The UK Supreme Court has dismissed the appeal of a tenant fighting eviction on the grounds of her right to respect for private and family life under Article 8 of the European Convention of Human Rights (ECHR).

The case concerned receivers acting for a bank seeking to repossess a property from a defaulting private landlord. The landlord’s daughter – having lost two public housing tenancies on account of severe psychiatric and behavioural issues – was living in the property.

The tenant appealed, first to the Court of Appeal and then to the Supreme Court, relying on the defence of proportionality. The Court of Appeal found that it was not open to it to consider the question of proportionality of the eviction, as possession was not being sought by a public body as provided for under the Human Rights Act 1998. Had the option been open to the Court, it would “have taken the view that those circumstances were sufficiently exceptional to justify dismissing the claim for possession on the basis that it was disproportionate”.

The Supreme Court confirmed the position that Article 8 does not impede a possession order in circumstances where a valid notice has been served to lawfully terminate an assured shorthold tenancy, pursuant to section 21 of the Housing Act 1988. The Court reasoned that the 1988 Act was enacted by a democratically elected legislature to properly balance the competing interests of private sector landlords and residential tenants. To find otherwise, and thereby to allow tenants to resist private landlord evictions on the basis of the proportionality defence, would be to allow the Convention to interfere with private contractual rights –whereas its intention was only to protect citizens from having their rights infringed by the State.

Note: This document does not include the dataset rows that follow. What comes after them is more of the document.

{"compound": "antipolar orthorhombic ZrO2 (Pbca) with 6.25 cat.% Ga, 6.25 cat.% Sc and charge-compensating oxygen vacancies (3.12% of O sites)", "system": "zero pressure, one Zr28Ga2Sc2O62 SQS", "method": "r2SCAN+rVV10", "effective coordination number of Ga": 5.5, "mean bond length of Ga [Å]": 1.996, "effective coordination number of Zr": 6.6, "mean bond length of Zr [Å]": 2.140, "effective coordination number of Sc": 6.0, "mean bond length of Sc [Å]": 2.142}
{"compound": "monoclinic Ga2O3", "system": "Si-O pair (Si_{Ga}–O_{i}), charge 0, spin 1/2, on the Ga site with 4 O at a mean 1.84 Å, about C1 symmetry, nucleus: Ga with 6 O at 1.93 to 2.12 Å, 2.6 Å from the atom with the most spin", "method": "PBEsol on HSE06 geometries", "remark": "this charge is never the stable one; the isotropic part lacks core polarization", "isotropic ⁶⁹Ga hyperfine coupling a [MHz]": -14.9, "axial ⁶⁹Ga hyperfine coupling b (A∥ = a + 2b) [MHz]": -0.29}
{"compound": "unsupported 6-cation-layer HfO2 (100) slab cleaved from the monoclinic P21/c phase", "system": "2 H2O adsorbed on each surface per 27 Å² cell", "method": "r2SCAN+rVV10", "remark": "not checked against measurements", "mean cation Bader charge in cation layer 1 (counted from the surface, mean of both faces) [e]": 2.67, "mean cation Bader charge in cation layer 2 (counted from the surface, mean of both faces) [e]": 2.66, "mean cation Bader charge in cation layer 3 (counted from the surface, mean of both faces) [e]": 2.65}
{"compound": "W", "space_group": "Im-3m", "system": "As on W's site", "method": "r²SCAN", "relaxation volume (216-site supercell) [Å³]": -1.3, "distance from the defect atom to the nearest W atom [Å]": 2.76, "Bader charge of the As defect atom [e]": -0.71}
{"compound": "TiSi", "space_group": "Pnma", "system": "(201) surface, outer planes as cut: TiSi/Si/Si/TiSi at depths of 0.0/0.6/0.9/1.5 Å, axes: 6.5 × 3.6 × 5.0 Å", "method": "rev-vdW-DF2", "remark": "not checked against measurements", "surface energy (at mid-range chemical potentials) [J/m2]": 2.71, "surface energy (Si-poor limit) [J/m2]": 2.79, "surface energy (Si-rich limit) [J/m2]": 2.63}
{"compound": "the reaction Ti(N(CH3)2)Cl2* → Ti(N(CH3)2)Cl* + Cl* on Al-terminated Al3Ti(110)", "method": "harmonic transition-state theory on RPBE//rev-vdW-DF2", "remark": "the program warned about an electronic state", "log10 of the backward rate constant in s⁻¹ (300 °C, per site at unit coverages)": 10.2}
{"compound": "indium and tantalum co-doped ZrO2, monoclinic P21/c polymorph, 12.5% and 12.5% of cation sites respectively", "system": "zero pressure, one Zr24In4Ta4O64 SQS", "method": "HSE06 on r2SCAN+rVV10 geometries", "remark": "not checked against measurements", "highest filled level relative to the polar Pca21 phase's (aligned at the anions) [eV]": -0.01, "lowest empty level relative to the polar Pca21 phase's (aligned at the anions) [eV]": -0.29}
{"compound": "zero-bias (short-circuit) capacitor with Mo(110) contacts on both sides of a P21/c HfO2(001) layer", "system": "8 cation planes thick, clamped to the polar phase's lattice, twofold axis a along the polar phase's long axis, bcc Mo strained to fit the film, abrupt single-domain model", "method": "RPBE on r2SCAN+rVV10 geometries", "remark": "not checked against measurements", "out-of-plane electric field in the film (magnitude) [MV/cm]": 0.0}
{"compound": "Ru(0001), with a quarter layer of O in hcp hollows (2×2)", "system": "reaction ZnEt2 → ZnEt* + Et* (dissociative adsorption), 1.01 nm² cell", "method": "r2SCAN+rVV10", "remark": "crowded by its periodic images", "zero-point correction to the adsorption energy before reaction [eV]": -0.03}
{"compound": "a-InGaZnO4 (cooling rate 270 K/ps)", "system": "In atom (bonded to 5 O at 2.04 to 2.34 Å), pristine, quenched model 5", "method": "r2SCAN with semicore states", "remark": "such values missed their lab check, which had only other elements; a learned potential made the glass; the sign means little, as η is near 1", "quadrupole coupling C_Q of ¹¹⁵In [MHz]": -313}
{"compound": "perovskite SrHfO3 with 1 Sc for Hf and 1 Nb for Hf in 8 formula units", "system": "lowest arrangement found, stress-free, space group P-1, pseudocubic axes a ≤ b ≤ c, single domain at 0 K and fixed strain", "method": "LDA", "remark": "the same calculation in r2SCAN+rVV10 missed its lab check", "lowest principal static permittivity": 30.3, "middle principal static permittivity": 31.1, "highest principal static permittivity": 34.6}
{"compound": "amorphous SiO2 with 4.1 OH per nm²", "system": "reaction O-[C4H12NSi]* + Ta(NMe2)5 → O-Ta(NMe2)4* + [C4H12NSi]NMe2 (Ta(NMe2)5 = pentakis(dimethylamido)tantalum) at a full inhibitor layer of bis(dimethylamino)dimethylsilane (bound by SiMe2(NMe2)2 + H* → SiC4H12N* + C2H7N; 2.1 per nm²), 1.45 nm² cell", "method": "HSE06-D3(BJ)//r2SCAN+rVV10", "remark": "not checked against measurements; a higher saddle may lie on the way; an unconfirmed saddle; one patch of a glass that a learned potential made; the slab has a lower form", "transition-state energy (relative to the separated reactants) [eV]": 2.64, "activation barrier (from the adsorbed state) [eV]": 3.52}
{"compound": "the reactant complex of the gas-phase abstraction Ru(EtCp)(dmpd) + CH3 → Ru(CH3C(CH2)CHC(CH2)CH2)(EtCp) + CH4", "system": "doublet; dmpd: 2,4-dimethylpentadienyl", "method": "PBE0-D3(BJ)//ωB97X-D3(BJ)", "remark": "not checked against measurements", "enthalpy at 298 K relative to the separated reactants [kJ/mol]": -17.9}
{"compound": "Al(CH3)Cl2* → Al(CH3)Cl* + Cl* on Rh(211)", "method": "rev-vdW-DF2", "remark": "this method missed its lab check", "activation barrier from the adsorbed reactant [eV]": 0.04, "energy of the transition state relative to the gas-phase reactant [eV]": -2.74}
{"compound": "gas-phase DEA channel Zn(NH2)2 + e⁻ → Zn(NH2)⁻ + NH2", "method": "CCSD(T)//ωB97X-D3(BJ)", "remark": "not checked against measurements", "thermochemical threshold energy at 0 K [eV]": 2.53}
{"compound": "gas-phase dissociative electron attachment e⁻ + Nb(NtBu)Cl2 → NbCl2 + NtBu⁻", "method": "r2SCAN-D4//ωB97X-D3(BJ)", "remark": "not checked against measurements", "thermochemical threshold energy at 0 K [eV]": 5.00}
{"compound": "gaseous ZrEt4", "system": "name: tetraethylzirconium", "method": "ωB97M-V without VV10//ωB97X-D3(BJ)", "remark": "not checked against measurements", "mean static electronic polarizability [Å³]": 22.3}
{"compound": "AlH(N(CH3)2)2 adsorbed on Al-terminated RuAl(100)", "method": "detailed balance with unit sticking on rev-vdW-DF2", "remark": "this method missed its lab check on binding energies", "log10 of the desorption rate constant in s⁻¹ (200 °C)": -14.5, "log10 of the desorption rate constant in s⁻¹ (300 °C)": -8.5, "log10 of the desorption rate constant in s⁻¹ (400 °C)": -4.3}
{"compound": "gaseous MoCp(OH)2", "system": "name: (cyclopentadienyl)dihydroxomolybdenum", "method": "ωB97M-V//ωB97X-D3(BJ)", "remark": "a ground state's spin is unsure", "ground-state spin multiplicity": 2}
{"compound": "N2 adsorbed on Si(100)-(2×1), with one H on each dimer atom", "system": "coverage 0.85 per nm², intact", "method": "ωB97M-V//r2SCAN+rVV10", "remark": "not checked against measurements", "adsorption energy (negative if bound) [eV]": -0.13}
{"compound": "the aqueous half-reaction [MoO2Cl2(OH)(H2O)]⁻ + H⁺ + e⁻ ⇌ [MoOCl2(OH)2(H2O)]⁻", "method": "PBE0-D3(BJ)/SMD//B3LYP-D4 with no outer waters", "remark": "the same calculation in ωB97M-V/SMD missed its lab check; the method's mean absolute error on like measurements is 0.38 V", "standard reduction potential vs SHE [V]": 0.37}
{"compound": "NHNH(ads) on TiN(100) with N/Ti termination", "method": "rev-vdW-DF2", "shortest bond from adsorbate N to surface Ti [Å]": 2.06, "N-H bond length within the adsorbate [Å]": 1.03, "N-N bond length within the adsorbate [Å]": 1.35}
{"compound": "4H-SiC", "space_group": "P63mc", "system": "S on C's site next to interstitial H, 4H polytype, charge +1, Cs symmetry", "method": "r²SCAN", "bond length H-Si (the shortest at the defect) [Å]": 1.502, "net spin moment [μB]": 0}
{"compound": "sublimation Al2(C6H14NO)2(Me)4(s) → Al2(C6H14NO)2(Me)4(g) (C6H14NO has SMILES CNCC(C)(C)C[O-])", "system": "molecular crystal, sp. gr. P21/c, Z(primitive) = 2", "method": "r2SCAN-D4//rev-vdW-DF2", "remark": "the same calculation in rev-vdW-DF2 missed its lab check on differences between like compounds", "static sublimation energy (no vibrations) [kJ/mol]": 134.9, "sublimation enthalpy at 298 K (estimated as the static energy minus 2RT) [kJ/mol]": 129.9, "D4 dispersion part of the static sublimation energy [kJ/mol]": 78.5}
{"compound": "3R-MoS2", "space_group": "R3m", "system": "Cr on Mo's site", "method": "G0W0@r2SCAN + r2SCAN+rVV10 relaxation energies", "remark": "less sure for a partly filled d or f shell; not converged with the cell's size; not checked against measurements", "transition level above valence band (0/-1) [eV]": 1.22}
{"compound": "gas-phase reaction BiH2(OtBu) → BiH + tBuOH", "method": "transition-state theory on ωB97M(2)//PBE0-D3(BJ)", "remark": "not checked against measurements; the products need a change of spin", "log10 of the high-pressure rate constant in s⁻¹ (200 °C)": -3.1, "log10 of the high-pressure rate constant in s⁻¹ (300 °C)": -0.3, "log10 of the high-pressure rate constant in s⁻¹ (400 °C)": 1.8}
{"compound": "wet-etch step in which H3PO4 in water breaks the Si-O bond of the SiO2 cluster model Si(OSiH3)3-OSiH3", "system": "explicit solvation by 3 further H2O, 1 mol dm⁻³ etchant, associative mechanism as an alternative to the lowest route found", "method": "LC-ωPBE-D3(BJ)/SMD//B3LYP-D4", "remark": "this method missed its lab check", "Gibbs energy barrier at 25 °C (largest rise from the reactants or any minimum reached first) [kJ/mol]": 76.6}
{"compound": "surface reaction MoO(OH)_ads → MoO_ads + OH_ads on Mo3Si(110), Si termination", "method": "harmonic transition-state theory on RPBE//rev-vdW-DF2", "log10 of the forward rate constant in s⁻¹ (200 °C)": 5.3, "log10 of the forward rate constant in s⁻¹ (300 °C)": 6.7, "log10 of the forward rate constant in s⁻¹ (400 °C)": 7.7, "log10 of the backward rate constant in s⁻¹ (300 °C, per site at unit coverages)": 8.7}
{"compound": "V_O–2F complex near the interface of m-HfO2(001) on a-SiO2", "system": "defect depth 0.2 Å from interface 1, host m-HfO2", "method": "HISS", "remark": "one site in one model; includes a wider rearrangement of the stack; not checked against measurements", "binding energy (positive if bound) relative to 2 free F atoms (charge 0 before and after) [eV]": 11.29, "binding energy (positive if bound) relative to 2 free F atoms (charge -1 before and after) [eV]": 11.19, "binding energy (positive if bound) relative to 2 free F atoms (charge -2 before and after) [eV]": 11.54, "binding energy (positive if bound) relative to 2 free F atoms (Fermi level at the CBM of monoclinic HfO2) [eV]": 11.54}
{"compound": "CCCCC* → CCC* + C2* on Al/Sc-terminated Al3Sc(111)", "method": "harmonic transition-state theory on rev-vdW-DF2", "remark": "this method missed its lab check on barriers; the surface itself rearranges", "log10 of the forward rate constant in s⁻¹ (200 °C)": -0.2, "log10 of the forward rate constant in s⁻¹ (300 °C)": 2.1, "log10 of the forward rate constant in s⁻¹ (400 °C)": 3.8, "log10 of the backward rate constant in s⁻¹ (300 °C, per site at unit coverages)": 0.4}
{"compound": "alpha-Al2O3", "system": "Cu on the Al site (Cu_{Al}), charge 0, spin 1, about C3 symmetry, nucleus: Cu with 6 O at 1.93 to 2.00 Å, part of the defect and with the most spin", "method": "HSE", "remark": "not checked against measurements", "quadrupole coupling eQVzz/h of ⁶³Cu [MHz]": -0.11}
{"compound": "(CH3)3CNH2 on the (0001) surface of cobalt", "method": "RPBE//rev-vdW-DF2", "remark": "the same calculation in rev-vdW-DF2 missed its lab check", "adsorption energy (negative if bound) [eV]": -0.12, "formation energy (against CH4(g), NH3(g) and H2(g)) [eV]": 3.21}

The Supreme Court also held that even if the Article 8 defence did apply in this case, the tenant’s only remedy would have been a declaration of incompatibility, which would not have assisted her living situation. Furthermore, even if that were wrong and a proportionality assessment was required, the Court commented that very few and far betweenwould be the cases in which proportionality would render it justifiable to refuse, as opposed to merely postpone, possession. The most the tenant could ever have even hoped for in this case would have been a six week stay of execution of possession.

While it has been well established that proportionality may be considered when the person seeking possession is a public authority, this is the first case to consider whether the principle applied to a private owner.